Still, however bonechillingly dreadful the birthday is, at least there is no ambiguity about it. The date is there, in black and white on your driving licence and in your diary circled in furious red pen with ‘AGGHHHHH’ scrawled across the page. It could be worse, though: unless you’re a reigning monarch, there is no possibility whatsoever of going through that merry hell more than once each calendar year.

Then there are anniversaries, and even though it’s none of my business, and even though technically it does affect me, I’m so often intensely irritated by how other people choose to celebrate them sorry, not people, couples and how they choose to mark the ‘birthday of the relationship’. I can already feel a shudder coming on.


In my rather disapproving mind, you are you are only permitted to celebrate your wedding anniversary and that is it.
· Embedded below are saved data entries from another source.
Computed values

Calculations on hexagonal ScMnB$_{4}$ (P6/mmm) with r²SCAN yield an average Bader volume of Sc of 9.2 Å³, an average Bader volume of Mn of 8.7 Å³ and an average Bader volume of B of 8.8 Å³. With r²SCAN, we obtain for rhombohedral CaPdPt$_{2}$ (R$\bar{3}$m) an ε$_{2}$^inter(0.5 eV) of 72, an ε$_{2}$^inter(0.75 eV) of 54, an ε$_{2}$^inter(1 eV) of 44, an ε$_{2}$^inter(1.25 eV) of 29, an ε$_{2}$^inter(1.5 eV) of 36 and an ε$_{2}$^inter(2 eV) of 22. With r²SCAN, we obtain for tetragonal Sr$_{2}$PdPt (P4/mmm) a 4d-projected electron count per Pd site in the occupied bands of 9.7, an occupied Pd 4d band centre relative to E$_{F}$ of -2.21 eV, a 5d-projected electron count per Pt site in the occupied bands of 9.5 and an occupied Pt 5d band centre relative to E$_{F}$ of -2.32 eV. With r2SCAN+rVV10, we obtain for monoclinic K$_{2}$Sc$_{2}$ZrS$_{6}$ (C2/m) a mean Bader effective charge Q$_{B}$ of K of 0.82 e, a mean Bader effective charge Q$_{B}$ of Sc of 1.88 e, a mean Bader effective charge Q$_{B}$ of Zr of 2.23 e and a mean Bader effective charge Q$_{B}$ of S of -1.27 e. With r²SCAN, we obtain for α-yttrium trialuminide a principal EFG component V$_{zz}$ at the Y site of 1.96 ×10²¹ V/m², an electric field gradient asymmetry η at the yttrium nucleus of 0.00, a principal EFG component V$_{zz}$ at the Al site of 0.21 ×10²¹ V/m², an electric field gradient asymmetry η at the aluminum nucleus of 0.68, an abs(C$_{Q}$) for Al of 0.745 MHz and a highest Al NQR frequency of 0.208 MHz. Calculations on monoclinic ordered K$_{1.5}$Li$_{0.5}$HfS$_{3}$ (C2/m) with r²SCAN yield a mean Bader effective charge Q$_{B}$ of K of 0.80 e, a mean Bader effective charge Q$_{B}$ of Li of 0.91 e, a mean Bader effective charge Q$_{B}$ of Hf of 2.29 e and a mean Bader effective charge Q$_{B}$ of S of -1.32 e. With r2SCAN+rVV10, we obtain for Pd(NO3)2·2H2O (P21/c) a ΔH$_{f}$ of -0.6 eV/atom. With r²SCAN, we obtain for B2 PuRu a ΔH$_{f}$ of -0.2 eV/atom.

First-principles data

reaction Si(CH3)(OC(CH3)(CHC(CH3)(O)))* → acac* + SiCH3* on Mo(110), acac: acetylacetonate by optB88-vdW//rev-vdW-DF2 (remark: the same calculation in rev-vdW-DF2 missed its lab check) -> forward activation barrier from the adsorbed reactant 0.02 eV
surface dissociation step CH3CH* + * → CH3C* + H* on Co/Si-terminated CoSi2(110) by optB88-vdW//rev-vdW-DF2 (remark: the same calculation in rev-vdW-DF2 missed its lab check; a much lower path may exist) -> forward activation barrier from the adsorbed reactant 1.30 eV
Calculated properties

RPBE on r2SCAN+rVV10 geometries predicts that isolated Ta atom on free-standing monolayer h-BN with a four-atom hole (one N and its 3 neighbours) passivated by one H on each of its 6 rim atoms (remark: not checked against measurements) has a barrier to pass through the sheet from where it lands of 0.77 eV.
rev-vdW-DF2 on r2SCAN+rVV10 geometries predicts that one Ta atom on free-standing monolayer 1H-MoS2 with two neighbouring empty S columns (remark: not checked against measurements; leaving the opening costs more) has a barrier to pass through the sheet from where it lands of 1.80 eV.
RPBE on r2SCAN+rVV10 geometries predicts that one Co atom adsorbed on freestanding graphene with an SW defect (remark: not checked against measurements) has a barrier to pass through the sheet from where it lands of 2.56 eV.
rev-vdW-DF2 on r2SCAN+rVV10 geometries predicts that one Al atom on a free-standing trigonal-prismatic (1H) WS2 monolayer missing two adjacent S atoms from its upper face (remark: not checked against measurements; assumes that the spin changes freely) has a barrier to pass through the sheet from where it lands (from above) of 3.22 eV and a barrier to pass through the sheet from where it lands (from below) of 2.99 eV.
r2SCAN+rVV10 gives single aluminum adatom on suspended monolayer ZrS2 (1T polytype) without defects (remark: not checked against measurements; may not be converged) a barrier to pass through the sheet from where it lands of 2.88 eV.
HSE06+rVV10 on r2SCAN+rVV10 geometries gives one Ti atom on free-standing pristine monolayer 1H-WSe2 (remark: not checked against measurements; a trap on the path costs more to leave; the highest hop lies on one face, not in the crossing; assumes that the spin changes freely) a barrier to pass through the sheet from where it lands of 0.86 eV.
HSE06+rVV10 on r2SCAN+rVV10 geometries predicts that one Mn atom on free-standing pristine graphene, at 6% biaxial tension (remark: not checked against measurements; assumes that the spin changes freely) has a barrier to pass through the sheet from where it lands of 3.45 eV.
r2SCAN+rVV10 predicts that one zirconium atom on free-standing graphene with a six-atom hole (one ring) whose 6 rim atoms are replaced by nitrogen (remark: not checked against measurements; the atom falls into the opening, which then holds it; leaving the opening costs more) has a barrier to pass through the sheet from where it lands of 0.00 eV.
DFT results

Ca$_2$AlSi [Amm2] was studied in PET-MAD-S 1.6 (machine-learned potential), where its bulk modulus K equals 45 GPa.

BN [F$\bar{4}$3m] was studied in AFQMC, where its bulk modulus K equals 389 GPa. As measured, it has a bulk modulus of 369 GPa (cubic).

Within PET-OMAD-S+D3(BJ) (machine-learned potential), Na$_2$HgBrCl$_3$ [Amm2] is found to have a bulk modulus K of 21 GPa.

Within PET-OMAD-S (machine-learned potential), CaZn2GaAl [I-4m2] is found to have a bulk modulus K of 62 GPa.

TiV$_2$C$_2$ [Immm] was studied in PET-OMAD-S (machine-learned potential), where its bulk modulus K equals 205 GPa.

Within DFT-PBEsol, MgZn4S3Se2 [R3m] is found to have a bulk modulus K of 67 GPa.

KAsS$_2$ [P$\bar{3}$m1] was studied in hybrid DFT (HSE06), where its bulk modulus K equals 49 GPa.

Hg$_3$S$_2$Se [Pmn2$_1$] was studied in Stillinger-Weber (force field), where its bulk modulus K equals 62 GPa.

Ga$_3$B$_2$Bi$_5$ [I$\bar{4}$m2] was studied in DFT-PBEsol, where its bulk modulus K equals 53 GPa.

Within DFT-PBEsol, RuCo$_2$GeSi$_2$ [P4mm] is found to have a bulk modulus K of 204 GPa.

Ni$_2$PtAu$_9$ [C2/m] was studied in DFT-PBEsol, where its bulk modulus K equals 187 GPa.

YSc2InN [P4/mmm] was studied in PET-MAD-S 1.6 (machine-learned potential), where its bulk modulus K equals 86 GPa.

Within PET-MAD-S 1.6 (machine-learned potential), SrGeBr [R$\bar{3}$m] is found to have a bulk modulus K of 19 GPa.

Within MACE-MPA-0 (machine-learned potential), SrPt2GeAl [I-4m2] is found to have a bulk modulus K of 86 GPa.

Within rVV10, SnWMoSe$_6$ [Cm] is found to have a bulk modulus K of 35 GPa.

CaGe2AsP [P2/m] was studied in rVV10, where its bulk modulus K equals 46 GPa.

BeGaB [F-43m] was studied in AM05, where its bulk modulus K equals 146 GPa.

Within PET-OMAD-S (machine-learned potential), In$_2$HfO$_5$ [Cmcm] is found to have a bulk modulus K of 156 GPa.

Within DFT-PBEsol, YSbO$_3$ [R3m] is found to have a bulk modulus K of 70 GPa.

In$_7$SnPb [P312] was studied in DFT-PBEsol, where its bulk modulus K equals 47 GPa.

LiYPtSi [F-43m] was studied in DFT-PBEsol, where its bulk modulus K equals 116 GPa.

Cs$_2$Li$_4$BrCl$_5$ [I$\bar{4}$2m] was studied in HISS+SOC, where its bulk modulus K equals 22 GPa.

TlMgAlI$_2$Br$_4$ [C2] was studied in DFT-PBEsol, where its bulk modulus K equals 19 GPa.

Within PET-OMat-S (machine-learned potential), MnHfF$_6$ [P$\bar{1}$] is found to have a bulk modulus K of 61 GPa.

Within DFT-PBEsol, TlIn$_4$I$_4$Br [Immm] is found to have a bulk modulus K of 18 GPa.

Within PET-OMat-S (machine-learned potential), TiTaMoIr [F-43m] is found to have a bulk modulus K of 225 GPa.

Within DFT (r2SCAN), MgFeGa [I4mm] (remark: not the ground state; doubtful) is found to have a bulk modulus K of 54 GPa.

Within DFT-PBEsol, Y$_2$RhGa$_3$ [Cm] is found to have a bulk modulus K of 96 GPa.

Mo$_4$Si$_2$CN [P$\bar{3}$m1] was studied in PET-OMat-S (machine-learned potential), where its bulk modulus K equals 221 GPa.

ordered Ti$_{0.2}$Zr$_{0.8}$ [I4/m] was studied in hybrid DFT (HSE06), where its bulk modulus K equals 94 GPa.

ZrNbMo [P3m1] was studied in DFT-PBEsol, where its bulk modulus K equals 163 GPa.

RbKCdTe2 [I-4m2] was studied in PET-MAD-S 1.6+D3(BJ) (machine-learned potential), where its bulk modulus K equals 17 GPa.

At this point, I expect many of you to heartily disagree to the point of removing a shoe and hurling at your computer screen. Hold fire for a just a second. If you still disagree after hearing my reasons, please feel free to leave a comment.

My problem starts with the date itself. What is it actually anniversary of? The first time you met? Romantic in a way but also a bit creepy. I imagine on these celebratory evenings the lucky twosome play vomit-inducing music like Savage Garden’s I Loved You Before I Met You and other cringy numbers from their Top Ten Tunes for Stalkers CD.

So, how about a first date? A bit more sensible but sadly we’re not Americans and the majority of Brits didn’t have an official first date with their significant others until they’d already exchanged saliva along with a string of donor kebab meat on the walk home from some salubrious nightspot.

So that conveniently brings me to the first kiss. Again, in theory a reasonable idea if you were lucky enough to have your first kiss in a Hollywood movie. Personally I can think of nothing less romantic than an annual reminder of misread signals, jerky head movements and the taste of someone else’s beer breath mixed with nerves. Yuck. And just when you thought it couldn’t get any classier, there’s always the possibility of celebrating the consummation of your relationship. Best of luck telling your mum that your wonderful partner is taking you away for the weekend to commemorate the fact however many years ago he, or she, got to shag you.

A more sensible solution lies in celebrating the date when you ‘got serious’. But that all so wishy-washy, so unspecific. At least there's no ambiguity with a wedding day. It is the ultimate act of getting serious with someone, requires no awkward explanation and even has the added benefit of coming with its own annual gift guide.

I accept that people do celebrate other ‘unofficial’ anniversaries as the general trend is to marry later or possibly even not at all. And I do understand that couples wish to honour the period of time they have spent together in a committed relationship. It is an impressive achievement.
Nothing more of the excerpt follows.